Will the ARM Mali GPU accelerate a Tensor Flow Lite model

Hello - I am developing an object detection model in Python closely following Google’s examples. This runs on a Raspberry Pi 4 and works quite well. There are many other SBCs and many have the ARM Mali G610 GPU and other processing elements included - such as the Orange Pi 5. When Colab isn’t broken I train the model there, currently I am using my Mac.

Simple question, hoping for a simple answer - will a .tflite model make use of these GPU/NPUs and run more frames a second or be able to run a more detailed evaluation in the same time? Ideally this can all be done from Python without having to recompile any sources. Bizarrely I found nothing on the 'net about this, I never thought this was a fringe activity.

Thank you in advance.

Hi @Charry2014, Yes, TensorFlow Lite enables the use of GPUs and other specialized processors through hardware driver called delegates. Thank You.

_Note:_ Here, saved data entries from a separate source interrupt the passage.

Relaxed structures: AgPbOBr

Hydrostatic pressure was applied to AgPbOBr. The atoms and the lattice relaxed at each pressure.

AgPbOBr (P4/nmm), at 1 GPa, relaxed in r2SCAN+rVV10:
{"group": "P4/nmm", "origin": 2, "cell": {"a": 3.902, "c": 13.232}, "sites": [["Ag", "2c", 0.25, 0.25, 0.5875], ["Br", "2c", 0.25, 0.25, 0.3754], ["O", "2a", 0.25, 0.75, 0], ["Pb", "2c", 0.25, 0.25, 0.0919]]}

AgPbOBr (P4/nmm), at 1 GPa, relaxed in rVV10:
{"group": "P4/nmm", "origin": 2, "cell": {"a": 4.004, "c": 12.821}, "sites": [["Ag", "2c", 0.25, 0.25, 0.6069], ["Br", "2c", 0.25, 0.25, 0.3801], ["O", "2a", 0.25, 0.75, 0], ["Pb", "2c", 0.25, 0.25, 0.0955]]}

AgPbOBr (P4/nmm), at 2 GPa, relaxed in r2SCAN+rVV10:
{"group": "P4/nmm", "origin": 2, "cell": {"a": 3.896, "c": 12.736}, "sites": [["Ag", "2c", 0.25, 0.25, 0.6033], ["Br", "2c", 0.25, 0.25, 0.3803], ["O", "2a", 0.25, 0.75, 0], ["Pb", "2c", 0.25, 0.25, 0.0953]]}

AgPbOBr (P4/nmm), at 2 GPa, relaxed in rVV10:
{"group": "P4/nmm", "origin": 2, "cell": {"a": 3.981, "c": 12.518}, "sites": [["Ag", "2c", 0.25, 0.25, 0.6146], ["Br", "2c", 0.25, 0.25, 0.3823], ["O", "2a", 0.25, 0.75, 0], ["Pb", "2c", 0.25, 0.25, 0.0981]]}

AgPbOBr (P4/nmm), at 3 GPa, relaxed in r2SCAN+rVV10:
{"group": "P4/nmm", "origin": 2, "cell": {"a": 3.88, "c": 12.384}, "sites": [["Ag", "2c", 0.25, 0.25, 0.6156], ["Br", "2c", 0.25, 0.25, 0.3845], ["O", "2a", 0.25, 0.75, 0], ["Pb", "2c", 0.25, 0.25, 0.0982]]}

AgPbOBr (P4/nmm), at 3 GPa, relaxed in rVV10:
{"group": "P4/nmm", "origin": 2, "cell": {"a": 3.957, "c": 12.27}, "sites": [["Ag", "2c", 0.25, 0.25, 0.6222], ["Br", "2c", 0.25, 0.25, 0.385], ["O", "2a", 0.25, 0.75, 0], ["Pb", "2c", 0.25, 0.25, 0.1004]]}

AgPbOBr (P4/nmm), at 4 GPa, relaxed in r2SCAN+rVV10:
{"group": "P4/nmm", "origin": 2, "cell": {"a": 3.858, "c": 12.117}, "sites": [["Ag", "2c", 0.25, 0.25, 0.6261], ["Br", "2c", 0.25, 0.25, 0.388], ["O", "2a", 0.25, 0.75, 0], ["Pb", "2c", 0.25, 0.25, 0.1007]]}

AgPbOBr (P4/nmm), at 4 GPa, relaxed in rVV10:
{"group": "P4/nmm", "origin": 2, "cell": {"a": 3.932, "c": 12.058}, "sites": [["Ag", "2c", 0.25, 0.25, 0.6301], ["Br", "2c", 0.25, 0.25, 0.3878], ["O", "2a", 0.25, 0.75, 0], ["Pb", "2c", 0.25, 0.25, 0.1025]]}
Relaxed structures: Fm-3m Pd(110) on Pm-3n V3Sb(110)

3 cells of Pd(110) on 1 of V3Sb(110), with [1-1-2] along [001]; the film is strained by +2.6% and +2.6% in the plane and −2.1% along its normal. The learned potential PET-MAD placed the film on the substrate, for up to three pairs of terminations. DFT then relaxed up to 6 Å on each side of the interface, with the rest of the substrate held and the rest of the film rigid, and the same atoms of each slab alone.

The interface (Pd27Sb8V24), relaxed in r2SCAN+rVV10:
59
Lattice="4.8986 0 0 0 6.9276 0 0 0 38.4" pbc="T T F"
Sb 0 0.012 6.875
Sb 2.449 3.448 6.88
V 4.897 4.29 7.787
V 2.447 6.103 7.79
V 1.224 1.73 8.672
V 3.676 1.73 8.672
V 4.897 6.014 9.449
V 2.448 4.378 9.452
Sb 0 3.466 10.367
Sb 2.449 6.926 10.368
V 0 0.877 11.203
V 2.449 2.588 11.203
V 1.225 5.196 12.072
V 3.674 5.196 12.072
V 2.449 0.866 12.938
V 0 2.598 12.938
Sb 0 0 13.804
Sb 2.449 3.464 13.804
V 4.898 4.332 14.674
V 2.456 6.041 14.673
V 1.225 1.737 15.519
V 3.659 1.725 15.536
V 2.463 4.326 16.395
V 4.86 6.063 16.406
Sb 0.02 3.431 17.244
Sb 2.382 6.927 17.221
V 4.838 0.875 18.197
V 2.457 2.535 18.194
V 3.801 5.292 18.807
V 1.327 5.075 19.096
V 2.421 0.558 19.851
V 4.291 2.856 19.863
Pd 4.88 0.322 20.761
Pd 1.73 2.803 20.826
Pd 3.148 5.06 21.057
Pd 0.742 5.007 22.198
Pd 2.388 0.437 22.28
Pd 4.11 2.656 22.274
Pd 4.87 0.386 23.62
Pd 1.637 2.728 23.632
Pd 3.245 5.019 23.686
Pd 2.426 0.415 24.991
Pd 4.077 2.706 24.988
Pd 0.797 5.024 24.954
Pd 4.88 0.403 26.355
Pd 1.614 2.712 26.355
Pd 3.247 5.021 26.355
Pd 2.432 0.403 27.668
Pd 4.065 2.712 27.668
Pd 0.799 5.021 27.668
Pd 4.886 0.407 29.001
Pd 1.621 2.716 29.001
Pd 3.253 5.026 29.001
Pd 2.437 0.404 30.398
Pd 4.07 2.713 30.398
Pd 0.804 5.022 30.398
Pd 4.887 0.4 31.606
Pd 1.621 2.71 31.606
Pd 3.254 5.019 31.606

The strained slab of Fm-3m Pd(110) alone (Pd27), relaxed in r2SCAN+rVV10:
27
Lattice="4.8986 0 0 0 6.9276 0 0 0 24" pbc="T T F"
Pd 0.001 0.372 6.752
Pd 1.634 2.681 6.752
Pd 3.267 4.99 6.752
Pd 2.45 0.372 7.914
Pd 4.082 2.681 7.914
Pd 0.817 4.99 7.914
Pd 4.896 0.371 9.348
Pd 1.631 2.68 9.348
Pd 3.264 4.989 9.348
Pd 2.446 0.37 10.652
Pd 4.078 2.679 10.652
Pd 0.813 4.988 10.652
Pd 4.895 0.37 12.01
Pd 1.629 2.679 12.01
Pd 3.262 4.988 12.01
Pd 2.447 0.37 13.323
Pd 4.08 2.679 13.323
Pd 0.814 4.988 13.323
Pd 0.002 0.374 14.657
Pd 1.635 2.683 14.657
Pd 3.268 4.992 14.657
Pd 2.452 0.371 16.054
Pd 4.085 2.68 16.054
Pd 0.819 4.989 16.054
Pd 0.003 0.367 17.261
Pd 1.636 2.676 17.261
Pd 3.268 4.986 17.261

Thank you - that is helpful, to a degree, but still I am a little confused. For ARM platforms this would apparently run through the ARM NN delegate, it seems. As this works on any ARM SoC according to the docs, including that of the stock Raspberry, I am wondering if this just happens by magic, under the hood? ie. the framework is smart enough to figure out what hardware it is running on, what CPU, GPU, NPU is there and just extract the best from it?

My knowledge is a bit outdated, but I wasn’t aware that we have an Arm NN delegate. You will create a TFLite GPU delegate, call tflite::Interpreter::ModifyGraphWithDelegate with it (see TFLite GPU Delegate) , and hopefully it’ll be taken by the delegate. If it doesn’t accept it, you have to make changes to the network, so that it’s compatible with it. It’s not a simple process, and can require a fair amount of your time.

OK - thank you for the clarification, I think that answers my question, but still with a little doubt - the ARM docs seem pretty clear that tflite does work with the ARM NN delegate provided by ARM, but…

Given that this is a Python project that I want to keep as simple as possible it seems that a tflite model in Python on an ARM SoC such as the Rockchip RK3588S can not use the Mali GPU or the NPU as accelerators. Given a move to C++ and the investment of a lot of time this should be do-able for someone more experienced, but not in scope for this project.